Bond … James Bond …

(Above: One simply does not go see the new James Bond movie, Spectre, without doing some thorough reconnaissance first …)

I have been a James Bond 007 fan since the ripe old age of 9, when—in the summer of 1964—I saw Goldfinger at a Saturday matinee. I was at that age when the name Pussy Galore was totally lost on me, but that car and those gadgets were not. In retrospect, a Bond movie was more of an adult thing back then—super spies, scantily clad women, double entendres, Aston Martins, and shaken (not stirred) vodka martinis—but there was no ratings code and that Saturday afternoon matinee at the Victoria Theater in downtown Tamaqua, PA, was reserved for us kids.
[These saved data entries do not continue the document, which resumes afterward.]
* Hf2Ta2CN in Cmmm: hybrid DFT (HSE06) atomic volume 14.7 Å³/atom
Computed values

Co4MnTi3 (R-3m)
functional: r²SCAN
reflectivity at 450 nm: 56 %
reflectivity at 550 nm: 54 %
reflectivity at 633 nm: 51 %
reflectivity at 650 nm: 50 %

Zn3Au2Ba3 (Cmcm)
functional: r²SCAN
reflectivity at 450 nm: 51 %
reflectivity at 550 nm: 61 %
reflectivity at 633 nm: 65 %
reflectivity at 650 nm: 66 %

TaNbRu (P3m1)
functional: r²SCAN
reflectivity at 450 nm: 63 %
reflectivity at 550 nm: 65 %
reflectivity at 633 nm: 66 %
reflectivity at 650 nm: 66 %

ZnNi2Nb (P4/mmm)
functional: r²SCAN
reflectivity at 450 nm: 44 %
reflectivity at 550 nm: 60 %
reflectivity at 633 nm: 64 %
reflectivity at 650 nm: 64 %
First-principles data

r2SCAN+rVV10 gives the reaction Mo(CO)6 → Mo(CO)5* + CO* at a full inhibitor layer of pyridine (bound by pyridine → C5H4N* + ½ H2; 4.7 per nm²), less one molecule per cell, on bare W(110) slab (slab cell with a surface area of 1.48 nm²) (remark: not checked against measurements; other bonds change too; the inhibitors move aside, over an unknown barrier) a reaction energy to the adsorbed products, relative to the separated reactants of -2.28 eV.
rev-vdW-DF2//r2SCAN+rVV10 gives the reaction HfCl4 → HfCl3* + Cl* on O-precovered Ru(0001) (θ = 0.25 ML, hcp hollows, 2×2 structure) (slab cell with a surface area of 1.01 nm²) (remark: not checked against measurements) an energy change from isolated reactants to adsorbed products, surface annealed of -2.30 eV.
optB88-vdW//rev-vdW-DF2 gives the reaction CH3I* → CH3* + I* on Al/Ni-terminated NiAl(110) (remark: not checked against measurements) a reaction energy relative to isolated adsorbed species, without coadsorbate interactions of -0.91 eV.
rev-vdW-DF2 gives the elementary step CH₂NH₂* → CHNH₂* + H* on the Si-terminated (011) surface of IrSi (axes b < a < c) (remark: not checked against measurements) a reaction energy relative to isolated adsorbed species, without coadsorbate interactions of 0.27 eV.
rev-vdW-DF2//r2SCAN+rVV10 predicts that the reaction [C5H13O2Si]* + Mo(cht)(CO)3 → [C5H13O2Si]Mo(cht)(CO)2* + CO (Mo(cht)(CO)3 = tricarbonyl(cycloheptatriene)molybdenum) at a full inhibitor layer of trimethoxy(propyl)silane (bound by Si(nPr)(OMe)3 + H* → SiC5H13O2* + CH4O; 2.8 per nm²) on amorphous SiO2 with 4.1 OH per nm² (1.45 nm² cell) (remark: not checked against measurements; one patch of a glass that a learned potential made; the slab has a lower form) has a reaction energy to the adsorbed products, relative to the separated reactants of 1.33 eV and a reaction energy between isolated reactants and isolated products of 1.46 eV.
optB88-vdW//rev-vdW-DF2 predicts that the formation of CHOH* and H* from CH₂OH* on the Mo/N-terminated β-Mo₂N(001) slab (remark: not checked against measurements; the program warned about an electronic state) has a reaction energy relative to isolated adsorbed species, without coadsorbate interactions of 0.18 eV.
optB88-vdW//rev-vdW-DF2 gives Al(N(CH₃)₂)3Cl* → Al(N(CH₃)₂)2Cl* + N(CH₃)₂* on the Al-terminated RuAl(100) surface (remark: this method puts whole depositions too far uphill) a reaction energy relative to isolated adsorbed species, without coadsorbate interactions of -0.09 eV.
RPBE//r2SCAN+rVV10 gives the reaction O-H* + O-ZrCl3* → (O)2ZrCl2* + HCl (later ligand exchange; following O-H* + ZrCl4 → O-ZrCl3* + HCl; the grafted Zr is bonded to one O and two OH of the surface) on hydroxylated α-Al₂O₃(0001) with 15.3 bridging OH/nm² (lateral cell area of 1.37 nm²) (remark: not checked against measurements; other bonds change too) a reaction energy including product desorption of 1.30 eV, a reaction energy, final state = products on the surface before desorption of 1.08 eV and an E_des of the gaseous product of 0.21 eV.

DFT results

BiAsS4 [I-4, No. 82] / DFT (PBEsol) / volume: 24 Å³ per atom
alpha-B2O3 [P3_121, No. 152], relaxed from P31 / PBEsol+D3(BJ) / volume: 8 Å³ per atom; vs observed: volume = 9.05 Å³/atom (diffraction)
Sn4SSe2Te [P4mm, No. 99] / PET-MAD-S 1.6 (machine-learned potential) / volume: 29 Å³ per atom
CoMoSe4 [P2/c, No. 13] / r2SCAN meta-GGA / volume: 19 Å³ per atom
Pt6AgAu [P4/mmm], +3% biaxial strain in the (001) plane / PET-OMat-S (machine-learned potential) / volume: 16 Å³ per atom
C4H20Cl6Ir2O6 [P-1, No. 2], (001) biaxial strain, ε = -1.6% / rVV10 / volume: 11 Å³ per atom
Ni3Au4 [I4/mmm, No. 139] / DFT (PBEsol) / volume: 14 Å³ per atom
Hf4ZrS6Se4 [P3m1], at 0.5 GPa / PET-OMat-S+D3(BJ) (machine-learned potential) / volume: 22 Å³ per atom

DFT results

rhombohedral GeSb₃ (R-3m, No. 166) was studied in r²SCAN+SOC (remark: doubtful), where its enthalpy of mixing ΔH_mix with respect to pure R-3m antimony and R-3m germanium equals 15.76 meV atom⁻¹.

{"compound": "Ni4O5", "space_group": "I4/m", "system": "(301) surface plane", "method": "DFT-r2SCAN", "work function [eV]": 5.98}
{"compound": "Ta2Os4ZnSn", "space_group": "P4/mmm", "system": "(312) surface plane", "method": "DFT-r2SCAN", "work function [eV]": 4.46}
{"compound": "K2Zn2As2Br", "space_group": "I4/mmm", "system": "(103) surface", "method": "DFT-r2SCAN", "work function [eV]": 2.55}
{"compound": "LaWB4", "space_group": "Cmmm", "system": "(010) surface plane", "method": "DFT-r2SCAN", "work function [eV]": 2.39}
{"compound": "L10 CoNi", "space_group": "P4/mmm", "system": "(101) surface", "method": "DFT-r2SCAN", "work function [eV]": 5.01}
{"compound": "Pd2AgZn", "space_group": "P4/mmm", "system": "(110) surface plane", "method": "DFT-r2SCAN", "work function [eV]": 4.60}
{"compound": "NaGa2As2", "space_group": "R-3m", "system": "(01-18) surface", "method": "DFT-r2SCAN", "work function [eV]": 3.73}
{"compound": "Tm2HfN3", "space_group": "Immm", "system": "(001) surface plane", "method": "DFT-r2SCAN", "work function [eV]": 1.60}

Within r²SCAN, Hg2Mg5CdTe8 (mercury magnesium cadmium telluride) (space group Pm) is found to have an E_f of -0.8 eV/atom.
Within PET-OMAD-S (machine-learned potential), intermetallic BaCaZn (space group I4mm) is found to have an E_f of -0.1 eV/atom.
intermetallic Mg5Cu (space group P-62m) was studied in r²SCAN, where its E_f equals 0.0 eV/atom.
BaCuBiSe3 (barium copper bismuth selenide) (space group P21/m) was studied in r2SCAN+SOC (remark: doubtful: it includes the strain energy of another functional's geometry), where its E_f equals -1.0 eV/atom.
Within r²SCAN, Ta4Nb2C5 (tantalum niobium carbide) (space group C2/m) is found to have an E_f of -0.8 eV/atom.
Within MACE-MPA-0 (machine-learned potential), Ta5VCr2 (space group I4/mmm) is found to have an E_f of 0.0 eV/atom.
CdBiO3 (cadmium bismuth oxide) (space group R3) was studied in TM, where its E_f equals -1.1 eV/atom.
Within r2SCAN+D3(BJ), RbMgSbBr6 (space group P312) is found to have an E_f of -1.5 eV/atom.
LiMg2Ni3H9 (space group P-3m1) was studied in r²SCAN, where its E_f equals -0.3 eV/atom.
Within r2SCAN+SOC, intermetallic Ca5Pd4Ag (space group P4/mmm) (remark: doubtful: it includes the strain energy of another functional's geometry) is found to have an E_f of -0.6 eV/atom.
Within PET-MAD-S 1.6 (machine-learned potential), ReB2-type tungsten diboride is found to have an E_f of -0.4 eV/atom.
Within TPSS, Hf6TiMoC6N2 (space group Imm2) (remark: doubtful: it includes the strain energy of another functional's geometry) is found to have an E_f of -1.2 eV/atom.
Simulation summary

When Hf on W's site in free-standing monolayer 2H-WS2 is calculated with rev-vdW-DF2, the ground-state charge for electron chemical potential at midgap is -1 e.

When Bi_P substitutional impurity in free-standing 2D black phosphorus (phosphorene) is calculated with dielectric-dependent range-separated hybrid r²SCAN, the ground-state charge for electron chemical potential at midgap is 0.00 e and the sole stable charge state is 0.00 e.

When an adatom of Bi on free-standing monolayer GaSe is calculated with dielectric-dependent range-separated hybrid r²SCAN (remark: a charge is only barely stable), the ground-state charge for electron chemical potential at midgap is 0.00 e, the most positive thermodynamically stable charge is 1 e and the most negative stable charge state is -1 e.

When O on S's site beside O on S's site in the same plane in free-standing monolayer 2H-MoS2 is calculated with rev-vdW-DF2, the ground-state charge for electron chemical potential at midgap is 0.00 e.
Computed values

Tersoff (force field) predicts that C (space group P43212) has a cell volume per atom of 6 Å³ per atom. Experimentally, C (Fd-3m) has a volume of 5.67 Å³/atom (313 K, diffraction).
DFT-PBEsol gives Li8HfO6 (space group R-3) (12 GPa) a cell volume per atom of 8 Å³ per atom.
DFT-PBE predicts that TaW (space group Cmme) has a lowest q = 0 optical phonon frequency ν_opt (minus sign if imaginary) of 89.66 cm⁻¹.
PET-OMat-S (machine-learned potential) predicts that PdNiSn2 (space group P21/m) (remark: without LO-TO splitting) has a highest-frequency Γ mode without LO–TO splitting of 200 cm⁻¹.
MACE-MPA-0 (machine-learned potential) gives Ge3As4 (space group P31c) an elastic stiffness coefficient c44 of 12.99 GPa, a νH of 0.336, a vL (polycrystal) of 3.482 km/s, a polycrystalline shear wave velocity of 1.731 km/s and a Debye temperature from elastic constants of 197.0 K.
SCAN gives AgInSn (space group F-43m) a cell volume per atom of 26 Å³ per atom.
DFT-PBEsol gives Sr2ZrRuO6 (space group P4/mmm) (remark: not the ground state) a formation enthalpy of -2.6 eV/atom.
DFT-PBE predicts that V2TaNbO8 (space group C2/m) (-3% uniaxial strain along [100]) has a longest Nb–neighbour distance in the first coordination sphere of 2.017 angstrom and a mean lateral strain ε_lat of 1.103 %.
LiPd2Sb (space group Fm-3m, #225), neutral Li-on-Sb antisite (LiSb), 32-atom cell, from the pure elements by DFT-LDA (remark: doubtful: it includes the strain energy of another functional's geometry) → E_form 1.1 eV
BNi2 (space group I4/mcm, #140), substitutional P on the B site (PB), 1 in 8 by PET-OMAD-S (machine-learned potential) → energy of substitution -0.1 eV
LaLuO6Y2 (space group Cm, #8) by MACE-MPA-0+D3(BJ) (machine-learned potential) (remark: doubtful: the cell and its end members may not have kept one structure) → mixing energy relative to LaYO3 and LuYO3 in the C2/m structure 14.85 meV/atom
Na2NbO6Ta (space group C2, #5) by GGA-PBEsol → average volume per atom 14 Å3/atom
cubic O3SrTi (space group Pm-3m, #221) by GGA-PBE → electron band mass 0.58 m_0 [lab value: electron mass = 1.8 mₑ (roughly, a density-of-states mass, at light doping, below 9 K, from the electronic specific heat, on Nb-doped single crystals)]
SSeZn2(11-20) (space group P3m1, #156), 5.8 Å film by DFT-LDA → VBM depth below vacuum 6.3 eV
CoNiAl2 (space group I4/mmm), (100) surface, 10.1 Å film by PET-OMat-S (machine-learned potential) → surface energy γ 1.8 J/m²
InGaPAs (space group R3m), (11-20) surface, 8.3 Å film by GGA-PBEsol → VBM depth below vacuum 5.1 eV
ThCr2Si2-type Co2P2Sr(101), 3.5 Å film by DFT-LDA → theoretical E_gap 0.0 eV
Ag2Co5 (space group C2/m, #12) by EAM (force field) → average volume per atom 13 Å3/atom
rock-salt PbTe(001), 16.1 Å film by SCAN → VBM depth below vacuum 4.6 eV [lab value: PbTe (Fm-3m): ionisation energy = 5 eV (sum of gap and electron affinity)]
NbP2Ta(010) (space group Imm2, #44), 8.3 Å film by HSE → theoretical E_gap 0.0 eV
SnSiGe2 (space group P63mc), (10-10) surface, 7.1 Å film, hydrogen-capped by GGA-PBEsol → VBM depth below vacuum 4.5 eV
ScAlN2, (11-20) film, about 8 Å thick ({110} on the underlying cubic axes), with In for the outermost Al by GGA-PBEsol → VBM depth below vacuum 3.7 eV
AlCuIn (space group Fmmm, #69) by GGA-PBEsol → electronic density of states near the Fermi level (within about 0.2 eV) 0.355 states/eV per atom
half-Heusler PdSbSc, substitutional Ti on the Sc site (TiSc), 1 in 8 by HSE → theoretical E_gap (HOMO-LUMO) 0.000 eV
BeMgO2 (space group P3m1, #156) by DFT-LDA (remark: doubtful: it includes the strain energy of another functional's geometry) → ΔH_f -2.8 eV/atom
β-Sn(001), 4.0 Å film by r2SCAN+rVV10 (remark: doubtful) → vacuum work function 4.7 eV [lab value: Sn (I41/amd): work function = 4.43 eV (contact potential difference)]
BN (space group Fmm2), C substituting for N, under +0.75% of biaxial strain in the (010) plane, 1 in 12 by r²SCAN → net spin magnetization integrated over the cell 1 μB, maximum spin magnetic moment on a single atom 0.314 μB
AlHS2, two-dimensional (2D) nanosheet by GGA-PBE → VBM depth below vacuum 5.4 eV
Ga3InSe4 (space group P3m1, #156) by PBE+D3(BJ) → lattice constant a 3.831 Å, c lattice constant 16.18 Å
ferroelectric LiO3Ta (space group R3c, #161), neutral Li interstitial (Li_i), 40-atom cell, from the pure elements by r2SCAN+D3(BJ) → E_form -0.1 eV
ScBiSb2Se6, Mn substituting for Sc in a sheet, 1 in 4 by GGA-PBEsol → energy of substitution 3.7 eV
CdHg2Te5Zn2(010) (space group Imm2, #44), 4.5 Å film by GGA-PBEsol → VBM depth below vacuum 5.1 eV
ScTaGe (space group P4/nmm)
functional: r2SCAN+rVV10
shear modulus: 52 GPa
Young's modulus of elasticity: 139 GPa

K3Ta2O7 (space group I4/mmm)
functional: r²SCAN
shear modulus: 57 GPa
Young's modulus of elasticity: 144 GPa

La₃P₂Se (space group P-3m1)
functional: r²SCAN
shear modulus: 44 GPa
Young's modulus of elasticity: 110 GPa

Na₃GdBr₆ (space group P2₁/c)
functional: r2SCAN+rVV10
shear modulus: 10 GPa
Young's modulus of elasticity: 25 GPa

Ca₂Pt₂Si (space group C2/c)
functional: r2SCAN+rVV10
shear modulus: 43 GPa
Young's modulus of elasticity: 111 GPa

BaTbAgTe₃ (space group Cmcm)
functional: r²SCAN
shear modulus: 18 GPa
Young's modulus of elasticity: 47 GPa

ZrTi2Ge (space group P42/n)
functional: r²SCAN
shear modulus: 62 GPa
Young's modulus of elasticity: 158 GPa

MgZr3 (space group Pm-3m)
functional: r²SCAN
shear modulus: 42 GPa
Young's modulus of elasticity: 107 GPa

Hf2ZrN2 (space group R-3m)
functional: r2SCAN+rVV10
shear modulus: 146 GPa
Young's modulus of elasticity: 358 GPa

Hf₄BN₂ (space group Cmcm)
functional: GGA-PBEsol
shear modulus: 127 GPa
Young's modulus of elasticity: 319 GPa

BiSb3F20 (space group C2)
functional: r2SCAN+rVV10
shear modulus: 17 GPa
Young's modulus of elasticity: 40 GPa

chalcopyrite AgAlTe₂
functional: r²SCAN
shear modulus: 17 GPa
Young's modulus of elasticity: 47 GPa

CeNi(BO₃)₂ (space group R-3)
functional: r2SCAN+U
shear modulus: 53 GPa
Young's modulus of elasticity: 143 GPa

cubic antiperovskite Sr₃AsN
functional: r²SCAN
shear modulus: 43 GPa
Young's modulus of elasticity: 101 GPa

B19 NbPt
functional: r²SCAN
shear modulus: 106 GPa
Young's modulus of elasticity: 276 GPa

LiCu₆Zn₃ (space group P2₁/m)
functional: r²SCAN
shear modulus: 42 GPa
Young's modulus of elasticity: 113 GPa

LaCo₂As₂ (space group I4/mmm)
functional: GGA-PBEsol
shear modulus: 57 GPa
Young's modulus of elasticity: 146 GPa

BaOsGa₃ (space group Pm-3m)
functional: GGA-PBEsol
shear modulus: 49 GPa
Young's modulus of elasticity: 124 GPa

ThCu₂P₂ (space group P-3m1)
functional: r²SCAN
shear modulus: 43 GPa
Young's modulus of elasticity: 114 GPa

Li₃Cu₄ (space group R3)
functional: r²SCAN
shear modulus: 30 GPa
Young's modulus of elasticity: 79 GPa

BaLa₂(Te₃O₈)(TeO₃)₂ (space group C2/c)
functional: r²SCAN
shear modulus: 27 GPa
Young's modulus of elasticity: 69 GPa

LiScBr4 (space group P2/m)
functional: r2SCAN+rVV10
shear modulus: 11 GPa
Young's modulus of elasticity: 27 GPa

YMn₂GeSi (space group I4mm)
functional: r²SCAN
shear modulus: 60 GPa
Young's modulus of elasticity: 147 GPa

NaC₃ON₃ (space group Pbca)
functional: r2SCAN+rVV10
shear modulus: 5 GPa
Young's modulus of elasticity: 13 GPa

It was then and there that I fell in love with James Bond. Supposedly the first Bond film you see will be your favorite, and I hit a home run. I was lucky enough to see the one film everyone seems to agree is the quintessential 007 movie. I was never a fan of the Roger Moore movies; Timothy Dalton, I could take or leave (and those two films are so over-the-top, they’re almost obscene); and while Pierce Brosnan started off in an excellent film (Goldeneye), it was all downhill from there, until it bottomed out with Halle Berry, Madonna, and an invisible car (hard to tell which was more exciting) in Die Another Day.

I was an early naysayer on Daniel Craig as 007, but Casino Royale won me over … but not until the very last few minutes of the film. While I appreciated the reboot and thought Craig himself was great, it didn’t gel for me until the classic theme song came on and he finally said the words, “Bond … James Bond.”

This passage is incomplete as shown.